I was talking with Pat at Tiger Tool recently about whether or not a dirty air filter will actually reduce your fuel mileage. Traditionally, a clogged air filter is thought to rob your engine of not only power but MPGs. But is this theory based on outdated, carburetor technology? Here's how Pat summed it up. It's a little technical for the layman but I'd love to hear what people think:
A MAP based fuel injection system measures manifold pressure to estimate the amount of fuel required by referring to a reference table, doing a few calcs and then adjusting the injector pulse width. The main restriction is the throttle plate downstream of the air filter. Add in the effects of the closed loop system and I can't see why a dirty air filter would reduce fuel economy.
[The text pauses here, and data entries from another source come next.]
According to r2SCAN, Al₅Ru₆Nb (Cmmm, #65) has an average partial charge on niobium by Bader partitioning of 1.37 e, an average partial charge on ruthenium by Bader partitioning of -1.89 e and an average partial charge on aluminum by Bader partitioning of 2.00 e.

At the r2SCAN level, Rh4CuZn5 (P4/mmm) shows an average partial charge on rhodium by Bader partitioning of -0.50 e, an average partial charge on copper by Bader partitioning of -0.08 e and an average partial charge on zinc by Bader partitioning of 0.41 e.

At the r2SCAN+rVV10 level, TiU₂Cs₂S₆ (C2/m, #12) shows an average partial charge on cesium by Bader partitioning of 0.81 e, an average partial charge on uranium by Bader partitioning of 2.02 e, an average partial charge on titanium by Bader partitioning of 1.69 e and an average partial charge on sulfur by Bader partitioning of -1.22 e.

According to r2SCAN, Sc2Co2Ge (C2/c) has an average partial charge on scandium by Bader partitioning of 1.51 e, an average partial charge on cobalt by Bader partitioning of -1.03 e and an average partial charge on germanium by Bader partitioning of -0.95 e.

According to r2SCAN, NiRh4Ge2 (R-3m) has an average partial charge on nickel by Bader partitioning of 0.31 e, an average partial charge on rhodium by Bader partitioning of -0.32 e and an average partial charge on germanium by Bader partitioning of 0.49 e.

At the r2SCAN level, indium niobate (Cmmm, #65) shows an average partial charge on indium by Bader partitioning of 2.04 e, an average partial charge on niobium by Bader partitioning of 2.90 e and an average partial charge on oxygen by Bader partitioning of -1.24 e.

According to r2SCAN, BaFeRuAs2 (I-4m2) has an average partial charge on barium by Bader partitioning of 1.31 e, an average partial charge on iron by Bader partitioning of 0.54 e, an average partial charge on ruthenium by Bader partitioning of -0.23 e and an average partial charge on arsenic by Bader partitioning of -0.81 e.

According to r2SCAN+rVV10, Ba2CdTe2F2 (P-4m2) has an average partial charge on barium by Bader partitioning of 1.57 e, an average partial charge on cadmium by Bader partitioning of 0.56 e, an average partial charge on tellurium by Bader partitioning of -0.99 e and an average partial charge on fluorine by Bader partitioning of -0.86 e.

At the r2SCAN level, Ir₆SrSiSb₃ (P6̄m2, #187) shows an average partial charge on strontium by Bader partitioning of 1.36 e, an average partial charge on iridium by Bader partitioning of -0.70 e, an average partial charge on silicon by Bader partitioning of 1.50 e and an average partial charge on antimony by Bader partitioning of 0.44 e.

According to r2SCAN, Ca2Cu4ZnSi3 (P-4m2) has an average partial charge on calcium by Bader partitioning of 1.39 e, an average partial charge on copper by Bader partitioning of -0.45 e, an average partial charge on zinc by Bader partitioning of 0.08 e and an average partial charge on silicon by Bader partitioning of -0.36 e.

According to r2SCAN, Sc4PtAg3 (P4/mmm) has an average partial charge on scandium by Bader partitioning of 1.58 e, an average partial charge on platinum by Bader partitioning of -1.94 e and an average partial charge on silver by Bader partitioning of -1.47 e.

At the r2SCAN level, BaPd4B (P6/mmm) shows an average partial charge on barium by Bader partitioning of 1.27 e, an average partial charge on palladium by Bader partitioning of -0.34 e and an average partial charge on boron by Bader partitioning of 0.10 e.

At the r2SCAN level, LaCu4In (F-43m) shows an average partial charge on lanthanum by Bader partitioning of 1.36 e, an average partial charge on copper by Bader partitioning of -0.30 e and an average partial charge on indium by Bader partitioning of -0.14 e.

According to r2SCAN, Mo₃InLiK₂O₁₂ (P2₁, #4) has an average partial charge on potassium by Bader partitioning of 0.89 e, an average partial charge on lithium by Bader partitioning of 0.92 e, an average partial charge on indium by Bader partitioning of 2.08 e, an average partial charge on molybdenum by Bader partitioning of 2.73 e and an average partial charge on oxygen by Bader partitioning of -1.08 e.

According to r2SCAN, Pt₃RuLa₆ (P2₁/c, #14) has an average partial charge on lanthanum by Bader partitioning of 1.27 e, an average partial charge on ruthenium by Bader partitioning of -1.85 e and an average partial charge on platinum by Bader partitioning of -1.92 e.

At the r2SCAN level, strontium disulfide (I4/mcm, #140) shows an average partial charge on strontium by Bader partitioning of 1.53 e and an average partial charge on sulfur by Bader partitioning of -0.77 e.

Computed values

NiInZrS3 in P-1, No. 2; r2SCAN; mean Bader charge on nickel atoms 0.44 e; mean Bader charge on indium atoms 0.78 e; mean Bader charge on zirconium atoms 2.07 e; mean Bader charge on sulfur atoms -1.10 e
PaCuSi in P63/mmc, No. 194; r2SCAN; mean Bader charge on protactinium atoms 1.60 e; mean Bader charge on copper atoms -0.81 e; mean Bader charge on silicon atoms -0.79 e
Hf2GeSi in Amm2; r2SCAN; mean Bader charge on hafnium atoms 1.36 e; mean Bader charge on germanium atoms -1.43 e; mean Bader charge on silicon atoms -1.28 e
Zr2BC in Cmcm; r2SCAN; mean Bader charge on zirconium atoms 1.75 e; mean Bader charge on boron atoms -1.34 e; mean Bader charge on carbon atoms -2.15 e
KNaSnBr6 in P-31c; r2SCAN+rVV10; mean Bader charge on potassium atoms 0.86 e; mean Bader charge on sodium atoms 0.87 e; mean Bader charge on tin atoms 1.82 e; mean Bader charge on bromine atoms -0.59 e
VMn2Ru3 in P4/mmm, No. 123; r2SCAN; mean Bader charge on vanadium atoms 1.18 e; mean Bader charge on manganese atoms 0.69 e; mean Bader charge on ruthenium atoms -0.85 e
CuGa2S4 in P-42m, No. 111; r2SCAN; mean Bader charge on copper atoms 0.66 e; mean Bader charge on gallium atoms 1.30 e; mean Bader charge on sulfur atoms -0.82 e
La3Ni6Zn2 in Im-3m, No. 229; r2SCAN; mean Bader charge on lanthanum atoms 1.09 e; mean Bader charge on nickel atoms -0.48 e; mean Bader charge on zinc atoms -0.18 e
C13H8N2O5 in Fdd2, No. 43; r2SCAN+rVV10; mean Bader charge on carbon atoms 0.11 e; mean Bader charge on hydrogen atoms 0.11 e; mean Bader charge on oxygen atoms -0.63 e; mean Bader charge on nitrogen atoms 0.37 e
Ba2Pt4GeAs3 in P-4m2, No. 115; r2SCAN; mean Bader charge on barium atoms 1.30 e; mean Bader charge on platinum atoms -0.69 e; mean Bader charge on germanium atoms 0.33 e; mean Bader charge on arsenic atoms -0.05 e
KZnAuSe2 in Cmme; r2SCAN+rVV10; mean Bader charge on potassium atoms 0.85 e; mean Bader charge on zinc atoms 0.79 e; mean Bader charge on gold atoms -0.08 e; mean Bader charge on selenium atoms -0.78 e
AgAlSiSe4 in I-4, No. 82; r2SCAN+rVV10; mean Bader charge on silver atoms 0.34 e; mean Bader charge on aluminum atoms 2.21 e; mean Bader charge on silicon atoms 2.20 e; mean Bader charge on selenium atoms -1.19 e
BiVS2 in P-1, No. 2; r2SCAN; mean Bader charge on bismuth atoms 0.49 e; mean Bader charge on vanadium atoms 1.54 e; mean Bader charge on sulfur atoms -1.01 e
HfNb2Al2 in P4/mbm; r2SCAN; mean Bader charge on hafnium atoms 1.03 e; mean Bader charge on niobium atoms -0.01 e
Ti4TaNi5Sn5 in R3m, No. 160; r2SCAN; mean Bader charge on titanium atoms 1.39 e; mean Bader charge on tantalum atoms 1.21 e; mean Bader charge on nickel atoms -1.13 e; mean Bader charge on tin atoms -0.22 e
KAmPo2 in R-3m; r2SCAN+rVV10; mean Bader charge on potassium atoms 0.78 e; mean Bader charge on americium atoms 1.41 e; mean Bader charge on polonium atoms -1.10 e
KAsH in C2/m; r2SCAN; mean Bader charge on potassium atoms 0.79 e; mean Bader charge on arsenic atoms -0.43 e; mean Bader charge on hydrogen atoms -0.36 e
Pd5AuGa6 in Cmmm, No. 65; r2SCAN; mean Bader charge on palladium atoms -0.52 e; mean Bader charge on gold atoms -0.74 e; mean Bader charge on gallium atoms 0.56 e
Cs2LiScCl6 in R-3m, No. 166; r2SCAN+rVV10; mean Bader charge on cesium atoms 0.88 e; mean Bader charge on lithium atoms 0.91 e; mean Bader charge on scandium atoms 2.01 e; mean Bader charge on chlorine atoms -0.78 e
YPd2Ga2 in I4/mmm, No. 139; r2SCAN; mean Bader charge on yttrium atoms 1.77 e; mean Bader charge on palladium atoms -0.79 e; mean Bader charge on gallium atoms -0.09 e
Mg4Ir7Si6 in Im-3m, No. 229; r2SCAN; mean Bader charge on magnesium atoms 1.67 e; mean Bader charge on iridium atoms -1.39 e; mean Bader charge on silicon atoms 0.51 e
BiCm3Sn4O14 in R-3m, No. 166; r2SCAN; mean Bader charge on bismuth atoms 1.99 e; average QTAIM charge on Cm 2.16 e; mean Bader charge on tin atoms 2.57 e; mean Bader charge on oxygen atoms -1.34 e
Ca6Zn5Ga in Cmmm, No. 65; r2SCAN; mean Bader charge on calcium atoms 1.29 e; mean Bader charge on zinc atoms -1.24 e; mean Bader charge on gallium atoms -1.56 e
BiNi2Te3 in P-3m1, No. 164; r2SCAN+rVV10; mean Bader charge on bismuth atoms 0.41 e; mean Bader charge on nickel atoms -0.03 e; mean Bader charge on tellurium atoms -0.12 e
- Ti3Si (space group Pm-3n): RPA@r²SCAN (remark: doubtful: it includes the strain energy of another functional's geometry) formation energy -0.4 eV/atom
- SnBa6O8 (space group Fm-3m), under biaxial strain of -1.5% in the (001) plane: HSE06 (remark: doubtful: two programs disagree under PBEsol) energy relative to the unstrained cell 4.804 meV/atom
- Ni4Ta3 (space group I4/mmm), ε = +2% along [100], all other strain components zero: MACE-MPA-0 (machine-learned potential) energy relative to the unstrained cell 3.718 meV/atom, uniaxial stress, positive in tension 4.192 GPa
- chalcopyrite-type SnZnSb2: vdW-DF-C09 volume 32 Å³/atom
- Hf2NbCr3N6 (space group P3m1), at 5 GPa: HSE06 calculated band gap 0.0 eV
- CoAgO2 (space group R-3m): r2SCAN lowest optical phonon at the zone centre (negative if imaginary) -45.09 cm⁻¹
- Ga6TeSe2S3 (space group P3m1): rev-vdW-DF2 reflectance at 589 nm 30.15 %, refractive index at 589 nm 3.427, extinction coefficient at 589 nm 0.165, refractive index at 193 nm 1.623, extinction coefficient at 193 nm 2.305
- ScPS4 (space group P-1), -2.25% biaxial strain in the (001) plane, other dimensions held: rev-vdW-DF2 (remark: doubtful) hole mass (harmonic mean over directions) 1.188 m_e
- C6Cl2N2S4 (space group P2_1/c): r²SCAN+D3(BJ) volume 17 Å³/atom; vs lab value: volume = 16.90 Å³/atom (293 K, diffraction)
- Fe2Co5Ni5 (space group C2/m), +0.5% biaxial strain in the (010) plane: EAM (force field) energy relative to the unstrained cell 0.252 meV/atom, mean in-plane stress, positive in tension 0.683 GPa
- Sc3C2Ge (space group P6_3/mmc), -2.25% biaxial strain in (11-20), no Poisson relaxation: PBEsol mean distance to the nearest neighbour 2.336 Å, shortest distance from Ge to its first shell of neighbours 2.922 Å, longest distance from Ge to its first shell of neighbours 3.255 Å
- C6H10N4O (space group P-1): r2SCAN (remark: doubtful) hole mass (harmonic mean over directions) 5.232 m_e
- Al3PAs2 (space group P-3m1): r²SCAN+D3(BJ) (remark: doubtful: it includes the strain energy of another functional's geometry) formation energy -0.3 eV/atom
- CrSeBr (space group C2/m), in the unit cell of CrTeBr: rVV10 net magnetic moment 1.0 μB/atom
- Sn2InPd3 (space group P-6m2), at 2 GPa: r2SCAN change in volume -1.681 %
- C10H4F2O2Se (space group Pnma): SevenNet-l3i5+D3(BJ) (machine-learned potential) formation energy -0.2 eV/atom
- SnAg4 (space group C2/m): PBEsol volume 18 Å³/atom
- SnZn4Au5 (space group P4/mmm): PBEsol (remark: without LO-TO splitting) highest zone-center phonon frequency 161 cm-1
- Pb2ZnMoO6 (space group I4/m): WC (remark: doubtful: it includes the strain energy of another functional's geometry) formation energy -1.7 eV/atom
- Mn5FeC2 (space group Pmn21), at 4 GPa: r2SCAN calculated band gap 0.0 eV
- Pt3AgCu2Al2 (space group Pmmm): MACE-MPA-0 (machine-learned potential) shear modulus (Hill average) 63.43 GPa, Young's modulus (Hill average) 169.6 GPa, Poisson's ratio (Hill average) 0.337, longitudinal speed of sound in a polycrystal 4.516 km/s, transverse speed of sound in a polycrystal 2.241 km/s, elastic Debye temperature 308.0 K
- Rh4Cr3 (space group I4/mmm): AM05 density of states within about 0.2 eV of the Fermi level 0.982 states/eV per atom
- CrNi2Al (space group Fm-3m): PBEsol (remark: doubtful: the cell is unstable against strain in DFT) bulk modulus 183 GPa
- Sc4CoAg2Ga (space group R-3m): PBEsol formation energy -0.4 eV/atom
- LuScNb2Si2 (space group P21/m): r²SCAN+SOC (remark: doubtful: it includes the strain energy of another functional's geometry) energy relative to the P4mm order -4.045 meV/atom
- As5P, sheet: HSE06 calculated band gap 0.8 eV
- OCl2 (space group I4_1/amd), at 0.5 GPa: r²SCAN+D3(BJ) lattice constant a 7.479 Å, lattice constant c 8.785 Å, density 2.349 g/cm³, mean distance to the nearest neighbour 1.715 Å
- Co3FeSc2 (space group R-3m), under biaxial strain of -0.8% in the (0001) plane: PBEsol lattice constant a 4.835 Å, density 6.919 g/cm³, mean distance to the nearest neighbour 2.498 Å, shortest distance from Fe to its first shell of neighbours 2.367 Å, longest distance from Fe to its first shell of neighbours 2.367 Å
- HfTa3O8 (space group Pmmm): r2SCAN volume 10 Å³/atom
- B6As5Sb (space group Pm): r2SCAN (remark: doubtful) mean electron effective mass 0.29 m_e
- CuSc5Se6S2 (space group R3m), under biaxial strain of -1% in the (0001) plane: HSE06 volume 23 Å³/atom
- YP5 (space group P2_1/m): MACE-MPA-0+D3(BJ) (machine-learned potential) volume 20 Å³/atom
Computed values

formula; space group; theory; result
orthorhombic LiVO5Te; P212121; r²SCAN; "average volume of lithium atoms by Bader partitioning 3.2 Å3; average volume of vanadium atoms by Bader partitioning 7.2 Å3; average volume of tellurium atoms by Bader partitioning 17.2 Å3; average volume of oxygen atoms by Bader partitioning 14.9 Å3"
melilite-type MgEu2Si2O7; -; r²SCAN; "average volume of europium atoms by Bader partitioning 18.8 Å3; average volume of magnesium atoms by Bader partitioning 5.0 Å3; average volume of silicon atoms by Bader partitioning 2.9 Å3; average volume of oxygen atoms by Bader partitioning 16.6 Å3"
triclinic PaFe2CdO6; P1; r²SCAN+U; "average volume of cadmium atoms by Bader partitioning 14.3 Å3; average volume of iron atoms by Bader partitioning 8.7 Å3; average volume of protactinium atoms by Bader partitioning 16.0 Å3; average volume of oxygen atoms by Bader partitioning 12.7 Å3"
monoclinic C6H6BrFeNO3S2; P21/c; r²SCAN+rVV10; "average volume of nitrogen atoms by Bader partitioning 10.7 Å3; average volume of hydrogen atoms by Bader partitioning 6.5 Å3; average volume of iron atoms by Bader partitioning 8.5 Å3; average volume of carbon atoms by Bader partitioning 9.3 Å3; average volume of oxygen atoms by Bader partitioning 19.5 Å3; average volume of sulfur atoms by Bader partitioning 26.9 Å3"
rhombohedral AgCu2PdSc4; R-3m; r²SCAN; "average volume of scandium atoms by Bader partitioning 11.5 Å3; average volume of palladium atoms by Bader partitioning 27.3 Å3; average volume of copper atoms by Bader partitioning 22.0 Å3; average volume of silver atoms by Bader partitioning 26.2 Å3"
hydrodresserite (BaAl2(CO3)2(OH)4·3H2O); -; r²SCAN+rVV10; "average volume of barium atoms by Bader partitioning 23.9 Å3; average volume of aluminum atoms by Bader partitioning 3.1 Å3; average volume of hydrogen atoms by Bader partitioning 1.7 Å3; average volume of carbon atoms by Bader partitioning 3.0 Å3; average volume of oxygen atoms by Bader partitioning 14.8 Å3"
Mg2Ni21P6; Fm-3m; r²SCAN; "average volume of magnesium atoms by Bader partitioning 5.6 Å3; average volume of nickel atoms by Bader partitioning 11.8 Å3; average volume of phosphorus atoms by Bader partitioning 11.7 Å3"
orthorhombic RhErB4; Pbam; r²SCAN; "average volume of erbium atoms by Bader partitioning 12.8 Å3; average volume of rhodium atoms by Bader partitioning 14.1 Å3; average volume of boron atoms by Bader partitioning 8.3 Å3"
tetragonal Ru3CrNb4; P4/mmm; r²SCAN; "average volume of niobium atoms by Bader partitioning 13.8 Å3; average volume of chromium atoms by Bader partitioning 13.3 Å3; average volume of ruthenium atoms by Bader partitioning 18.5 Å3"
orthorhombic Ag4Mg3Ca2; Cmce; r²SCAN; "average volume of calcium atoms by Bader partitioning 15.6 Å3; average volume of magnesium atoms by Bader partitioning 8.9 Å3; average volume of silver atoms by Bader partitioning 36.0 Å3"
cubic perovskite strontium stannate; -; r²SCAN; "average volume of strontium atoms by Bader partitioning 16.8 Å3; average volume of tin atoms by Bader partitioning 9.1 Å3; average volume of oxygen atoms by Bader partitioning 13.7 Å3"
orthorhombic Cu5SrGe2; Immm; r²SCAN; "average volume of strontium atoms by Bader partitioning 17.7 Å3; average volume of copper atoms by Bader partitioning 14.8 Å3; average volume of germanium atoms by Bader partitioning 18.8 Å3"
rhombohedral AuSbS2; R-3m; r²SCAN+rVV10; "average volume of gold atoms by Bader partitioning 32.5 Å3; average volume of antimony atoms by Bader partitioning 20.2 Å3; average volume of sulfur atoms by Bader partitioning 25.9 Å3"
monoclinic Dy2Te4O11; C2/c; r²SCAN; "average volume of dysprosium atoms by Bader partitioning 12.9 Å3; average volume of tellurium atoms by Bader partitioning 17.4 Å3; average volume of oxygen atoms by Bader partitioning 13.7 Å3"
VTeSe4; P-1; r²SCAN+rVV10; "average volume of vanadium atoms by Bader partitioning 9.4 Å3; average volume of tellurium atoms by Bader partitioning 35.5 Å3; average volume of selenium atoms by Bader partitioning 26.2 Å3"
Mg2Ag4Zn; Cmmm; r²SCAN; "average volume of magnesium atoms by Bader partitioning 7.2 Å3; average volume of silver atoms by Bader partitioning 24.8 Å3; average volume of zinc atoms by Bader partitioning 15.8 Å3"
{"compound": "B2BaRh3", "space_group": "P6/mmm, no. 191", "system": "Rh-site Ni, substitution level 1/18", "method": "r²SCAN", "lattice constant a [Å]": 5.730, "lattice constant c [Å]": 2.957, "mean distance from the doped site to its 4 nearest neighbours [Å]": 2.169, "change in volume per atom [%]": -0.592}
{"compound": "ScAs3S6", "space_group": "P21/m", "system": "Cl substituting for S (site 2 of 6), 1 in 24", "method": "r2SCAN+D3(BJ)", "lattice constant a [Å]": 10.76, "lattice constant b [Å]": 3.591, "lattice constant c [Å]": 11.36, "mean distance from the doped site to its 2 nearest neighbours [Å]": 2.568, "change in volume per atom [%]": 0.861}
{"compound": "AlCl6I", "space_group": "P21, no. 4", "method": "r2SCAN+D3(BJ)", "lattice constant a [Å]": 6.084, "lattice constant b [Å]": 10.92, "lattice constant c [Å]": 7.021}
{"compound": "ordered MgIn4.5Ga0.5", "space_group": "P4/mmm, no. 123", "method": "r²SCAN", "lattice constant a [Å]": 4.582, "lattice constant c [Å]": 13.87}
{"compound": "Al3Cr", "space_group": "I4/mmm, no. 139", "method": "r²SCAN", "lattice constant a [Å]": 3.819, "lattice constant c [Å]": 8.056}
{"compound": "Al5GaN5P", "space_group": "Cm, no. 8", "method": "r²SCAN", "lattice constant a [Å]": 11.87, "lattice constant b [Å]": 3.239, "lattice constant c [Å]": 7.718}
{"compound": "ordered Hf4.5Ti0.5N2", "space_group": "P1, no. 1", "system": "large pair separation", "method": "r²SCAN", "lattice constant a [Å]": 7.598, "lattice constant b [Å]": 8.101, "lattice constant c [Å]": 8.191, "shortest distance between the two Ti atoms [Å]": 5.090}
{"compound": "zinc-blende ZnSe", "space_group": "F-43m", "system": "C substituting for Se, 12.5% C", "method": "r²SCAN", "lattice constant a [Å]": 5.525, "mean distance from the doped site to its 4 nearest neighbours [Å]": 2.006, "change in volume per atom [%]": -7.237}
{"compound": "tetragonal AgGaS2", "system": "Ga-site Sb, substitution level 1/8", "method": "r²SCAN", "lattice constant a [Å]": 5.765, "lattice constant c [Å]": 10.66, "mean distance from the doped site to its 4 nearest neighbours [Å]": 2.625, "change in volume per atom [%]": 2.997}
{"compound": "Al4GaIr", "space_group": "Fddd, no. 70", "method": "r²SCAN", "lattice constant a [Å]": 8.413, "lattice constant b [Å]": 8.437, "lattice constant c [Å]": 11.81}
{"compound": "ordered K0.5Li0.5Br", "space_group": "Cmcm, no. 63", "method": "HSE", "lattice constant a [Å]": 4.291, "lattice constant b [Å]": 14.69, "lattice constant c [Å]": 7.623, "density [g/cm³]": 2.845, "mean distance to the nearest neighbour [Å]": 2.732, "shortest distance between two atoms [Å]": 2.528}
{"compound": "CaP", "space_group": "P-62m, no. 189", "method": "r²SCAN", "lattice constant a [Å]": 7.648, "lattice constant c [Å]": 5.726, "density [g/cm³]": 2.440, "mean distance to the nearest neighbour [Å]": 2.598, "mean distance from P to its nearest neighbour [Å]": 2.274}
{"compound": "Zr2NbAu", "space_group": "P4/mmm", "method": "r²SCAN", "lattice constant a [Å]": 3.446, "lattice constant c [Å]": 6.727}
{"compound": "SrPtO3", "space_group": "Cmcm", "method": "r²SCAN", "lattice constant a [Å]": 3.205, "lattice constant b [Å]": 10.28, "lattice constant c [Å]": 7.560}
{"compound": "FeO6Sb2", "system": "(100) slab, around 9 Å in thickness", "method": "GGA-PBEsol", "lattice constant a [Å]": 4.697, "lattice constant b [Å]": 9.448, "mean distance to the nearest neighbour [Å]": 1.967, "height between the outermost atoms [Å]": 8.959}
{"compound": "PdSn5", "space_group": "Fmmm, no. 69", "method": "GGA-PBEsol", "lattice constant a [Å]": 9.358, "lattice constant b [Å]": 9.401, "lattice constant c [Å]": 13.47}
{"compound": "CoCu2", "space_group": "P-6m2, no. 187", "method": "r²SCAN", "lattice constant a [Å]": 2.492, "lattice constant c [Å]": 12.62, "density [g/cm³]": 9.103, "mean distance to the nearest neighbour [Å]": 2.492, "shortest distance between two atoms [Å]": 2.492}
{"compound": "Pb4S5Sn", "space_group": "C2/m, no. 12", "system": "S-site As (next to 5 Pb and 1 Sn), substitution level 1/15", "method": "r²SCAN", "lattice constant a [Å]": 13.92, "lattice constant b [Å]": 4.202, "lattice constant c [Å]": 10.28, "mean distance from the doped site to its 6 nearest neighbours [Å]": 2.940, "change in volume per atom [%]": -0.411}
{"compound": "CoGeMnTi", "space_group": "F-43m, no. 216", "system": "Ge-site Sb, substitution level 1/8", "method": "r²SCAN", "lattice constant a [Å]": 5.805, "mean distance from the doped site to its 8 nearest neighbours [Å]": 2.557, "change in volume per atom [%]": 1.725}
{"compound": "Ti2Sn", "space_group": "P63/mmc", "system": "Sb substituting for Sn, 12.5% Sb", "method": "r²SCAN", "lattice constant a [Å]": 4.732, "lattice constant c [Å]": 5.610, "mean distance from the doped site to its 11 nearest neighbours [Å]": 2.924, "change in volume per atom [%]": -0.099}
{"compound": "ordered In0.125Al0.875P0.25As0.75", "space_group": "R3m, no. 160", "method": "r²SCAN", "lattice constant a [Å]": 4.016, "lattice constant c [Å]": 78.78}
{"compound": "CoCr3Nb2", "space_group": "R-3m, no. 166", "method": "r²SCAN", "lattice constant a [Å]": 4.750, "lattice constant c [Å]": 12.33}
{"compound": "C3MnSc3", "space_group": "Cmcm, no. 63", "method": "r²SCAN", "lattice constant a [Å]": 8.035, "lattice constant b [Å]": 9.662, "lattice constant c [Å]": 4.708, "density [g/cm³]": 4.104, "mean distance to the nearest neighbour [Å]": 1.987, "shortest distance between two atoms [Å]": 1.779}
{"compound": "Hf6MnZr2", "space_group": "P-62m, no. 189", "system": "Zr-site Y, substitution level 1/6", "method": "r²SCAN", "lattice constant a [Å]": 8.289, "lattice constant c [Å]": 3.252, "mean distance from the doped site to its 11 nearest neighbours [Å]": 3.184, "change in volume per atom [%]": 1.082}
{"compound": "Cd5Se5TeZn", "space_group": "P1, no. 1", "system": "Se-site S (site 2 of 5), substitution level 1/10", "method": "r²SCAN", "lattice constant a [Å]": 4.327, "lattice constant b [Å]": 7.057, "lattice constant c [Å]": 11.41, "mean distance from the doped site to its 4 nearest neighbours [Å]": 2.521, "change in volume per atom [%]": -1.089}
{"compound": "gamma-Li3PS4", "system": "S-site Br (site 2 of 3), substitution level 1/16", "method": "HSE", "lattice constant a [Å]": 7.693, "lattice constant b [Å]": 6.544, "lattice constant c [Å]": 6.404, "mean distance from the doped site to its nearest neighbour [Å]": 2.395, "change in volume per atom [%]": 2.435}
{"compound": "MgPdF6", "space_group": "R-3", "method": "r²SCAN", "lattice constant a [Å]": 4.953, "lattice constant c [Å]": 13.55, "observed": "a = 4.98, c = 13.48 Å (LiSbF6 type)"}
{"compound": "C2FeU", "space_group": "P4/nmm, no. 129", "method": "r²SCAN", "lattice constant a [Å]": 3.518, "lattice constant c [Å]": 7.028, "observed": "a = 3.524, c = 7.42 Å (tetragonal ScCoC2 type, powder XRD)"}
{"compound": "Mg2N4SiTi", "space_group": "Pmn21, no. 31", "method": "r²SCAN", "lattice constant a [Å]": 6.383, "lattice constant b [Å]": 5.695, "lattice constant c [Å]": 5.048}
{"compound": "CoSb2-type IrN2", "system": "N-site C (site 2 of 2), substitution level 1/24", "method": "r²SCAN", "lattice constant a [Å]": 4.850, "lattice constant b [Å]": 4.903, "lattice constant c [Å]": 4.887, "mean distance from the doped site to its nearest neighbour [Å]": 1.396, "change in volume per atom [%]": 0.219}
{"compound": "ordered Cd0.5Zn0.5Se0.875Te0.125", "space_group": "P3m1, no. 156", "method": "r²SCAN", "lattice constant a [Å]": 4.189, "lattice constant c [Å]": 27.85}
{"compound": "hexagonal YGaO3", "space_group": "P63cm", "system": "Ge substituting for Ga, 1 in 6", "method": "r²SCAN", "lattice constant a [Å]": 6.075, "lattice constant c [Å]": 11.65, "mean distance from the doped site to its 5 nearest neighbours [Å]": 1.935, "change in volume per atom [%]": 0.939}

I do know that power would be decreased. Also if the program went to open loop or other power mode at reduced vacuum then you would see reduced mileage. I think the whole dirty air filter mileage is a hold over from the carb days where a change in differential pressure across the venture caused a dramatic change in mixture ratio.
Even more so in any system that actually measures air flow through the use of a flap, hot wire or?. The actual air flow is measured and thus upstream changes should have no effect on fuel mileage.
So can we still state blindly that dirty air filters reduce fuel mileage!
Well put, Pat! But I'm sure there is still debate out there. Let's hear it!